When Newbery award-winning author Kate DiCamillo talks to kids about how she became a writer, she sometimes shows them a photo of her own family.
"I would put up this picture of my mother, my brother and me and I would say to them, 'Who's missing?' " she tells NPR's Kelly McEvers. "Clearly it's my father." And kids get that right away.
DiCamillo was always getting sick as a child, and when she was 6 years old, her family moved from Philadelphia to Florida in hopes that it would help her get healthy.
"My father — he was an orthodontist — was supposed to sell his practice and move down to Florida but that never happened ... " DiCamillo says. "I would sometimes spend the summer with him and visit him, but he never lived with us."

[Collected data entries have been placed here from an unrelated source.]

crystal, symmetry, system, method, result
BaSe, Fm-3m, on the lattice of BaTe, PET-OMat-S (machine-learned potential), vL (polycrystal) 2.788 km/s; transverse wave speed cT in a polycrystalline solid 1.810 km/s; θD from elastic constants 166.7 K
RuCoNiGe6, P3m1, -, PBEsol, cell length a 4.020 angstrom; c lattice constant 9.940 angstrom; theoretical density 7.812 g/cm3; mean nearest-neighbour distance 2.433 angstrom; minimum first-shell distance around Ru 2.481 angstrom; longest Ru–neighbour distance in the first coordination sphere 2.590 angstrom
F1 Hf1 N1, F-43m, -, LDA, theoretical bandgap energy 3.77 eV
Ga3AlP4, P3m1, +2% uniaxial strain along [0001], HSE06@PBE, theoretical bandgap energy 2.07 eV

Task: estimate the the Bethe-Salpeter equation (on r²SCAN's bands, from G0W0's gap) result for CdTiB$_2$O$_6$ [R-3] (gap: G0W0).
Answer: calculated first bright exciton energy (based on the G0W0 gap) 4.32 eV

Task: estimate the the Bethe-Salpeter equation (on r²SCAN's bands, from G0W0's gap) result for wolframite-type WMgO$_4$.
Answer: calculated first bright exciton energy (based on the G0W0 gap) 4.40 eV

Calculated properties

pyrochlore Y2Mn2O7 by r2SCAN+U -> mass density 5.45 g/cc, formation energy ΔEcp relative to the most competing phases -53 meV/atom
Ta3Ni4 in I4/mmm by r²SCAN -> mass density 13.49 g/cc, cohesive energy (E_coh) 6.34 eV atom⁻¹, density of states at the Fermi energy 0.467 per eV per atom
Sb3Te5 in R-3m by r2SCAN+rVV10 -> mass density 6.52 g/cc, formation energy ΔEcp relative to the most competing phases 59 meV/atom, cohesive energy (E_coh) 2.67 eV atom⁻¹, density of states at the Fermi energy 0.54 per eV per atom
vanadium(III) oxide in Ibca by r2SCAN+U -> mass density 4.78 g/cc, formation energy ΔEcp relative to the most competing phases -45 meV/atom [lab value: V2O3 (corundum, R-3c): density 4.87 g/cm³ (given as specific gravity)]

Calculated properties

tetragonal BrClRbTl (space group P4/mmm, No. 123), neutral missing Tl atom (v<sub>Tl</sub>), 32-atom cell, from the pure elements; PET-OMat-S (machine-learned potential); energy of formation: 1.49 eV
rhombohedral Li<sub>4</sub>N<sub>2</sub>Zn (space group R-3m, No. 166), neutral missing N atom (v<sub>N</sub>), 28-atom cell, from the pure elements; r²SCAN; energy of formation: 2.53 eV
tetragonal CaPd<sub>2</sub>Sc<sub>2</sub> (space group P4/mbm, No. 127), neutral H interstitial (H<sub>i</sub>), 30-atom cell, from the pure elements; WC (remark: doubtful: it includes the strain energy of another functional's geometry); energy of formation: -0.82 eV
Zr2InGa2 (space group P4/mbm), neutral Zr interstitial, 30-atom cell, from the pure elements; vdW-DF3-opt1 (remark: doubtful: it includes the strain energy of another functional's geometry); energy of formation: -0.22 eV
tetragonal AuMnPd<sub>2</sub> (space group P4/mmm, No. 123), neutral H interstitial (H<sub>i</sub>), 32-atom cell, from the pure elements; r2SCAN+rVV10 (remark: doubtful: it includes the strain energy of another functional's geometry); energy of formation: 0.13 eV
tetragonal Ba<sub>2</sub>PSb<sub>2</sub>Sc<sub>2</sub> (space group I4/mmm, No. 139), neutral Sc-on-Sb antisite defect (Sc<sub>Sb</sub>), 35-atom cell, from the pure elements; HSE06 (remark: doubtful: it includes the strain energy of another functional's geometry); energy of formation: 4.44 eV
rhombohedral N<sub>3</sub>NbTa<sub>5</sub> (space group R3, No. 146), neutral missing N atom (v<sub>N</sub>), 36-atom cell, from the pure elements; PET-OMat-S (machine-learned potential); energy of formation: 2.34 eV
orthorhombic Ge<sub>4</sub>Ir<sub>3</sub>La<sub>2</sub>Zn (space group C222, No. 21), neutral missing Ir atom (v<sub>Ir</sub>) (5-fold site), 30-atom cell, from the pure elements; mBEEF (remark: doubtful: it includes the strain energy of another functional's geometry); energy of formation: 1.87 eV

As a kid, DiCamillo always wondered what she might have done differently — a question shared by the young protagonist in her new book, Raymie Nightingale. Like DiCamillo, Raymie grows up in central Florida in the 1970s. And 10-year-old Raymie is also struggling with the pain and loss of abandonment. She's convinced that if she can win the title of Little Miss Central Florida, she'll be able to reunite their family.
DiCamillo, who's now 52, says she was probably in her 40s before she stopped asking herself what she might have done differently to win her dad back.
Interview Highlights
On similarities between her and Raymie
Raymie is very much like the child that I was: very introverted, watching, worrying, wondering, but also hopeful.
I don't know what my mother was thinking, but she entered me in a Little Miss contest — Little Miss Orange Blossom, I think it was. And I don't remember anything about that except I have one flash-bulb memory of standing on the stage and thinking: This is not where I should be. Raymie is very much like the child that I was — very introverted, watching, worrying, wondering, but also hopeful.
On Raymie being a "haunted" child
[She's] haunted by the beauty of the world. There's a moment in the book where ... she goes to read to somebody in a nursing home and the floor of the nursing home has been polished ... so it looks like a lake and it's just beautiful and the light is hitting it and Raymie has this feeling that she's going to understand everything, everything's going to make sense. And I had that feeling all the time when I was a kid. So she's haunted by that feeling of almost tangible understanding and beauty in the world.
On Beverly Tapinksi and Louisiana Elefante, the characters Raymie teams up with
When I sat down to write the book I thought it was just going to be a funny thing about an inept child, i.e. me/Raymie being in a beauty contest — a place she should not be. And then these characters that I did not anticipate, Louisiana and Beverly, showed up almost immediately.
There's a moment in the book — because Beverly's this gruff kid who carries a pocket knife and is studying how she can crack safes and wants to sabotage the Little Miss Central Florida Tire contest – but there's this moment in the book where they're in the nursing home and there's this woman who keeps screaming, "Take my hand!"
And Beverly, the toughest of all nuts, walks into this terrifying room and takes hold of this woman's hand. Talk about haunted. I'm still haunted by that moment because that's always the kid that I wanted to be and I wasn't. I wasn't brave enough to be that way. ... It takes a lot of bravery to be kind.
On what she learned writing Raymie's character
I don't want to give a spoiler alert about something that happens in the book but it wasn't until after I finished the book that I ... [realized] that I was, as a kid, stronger than I thought I was. ... Raymie does something that surprises herself and surprised me and made me realize ... you're stronger than you think you are.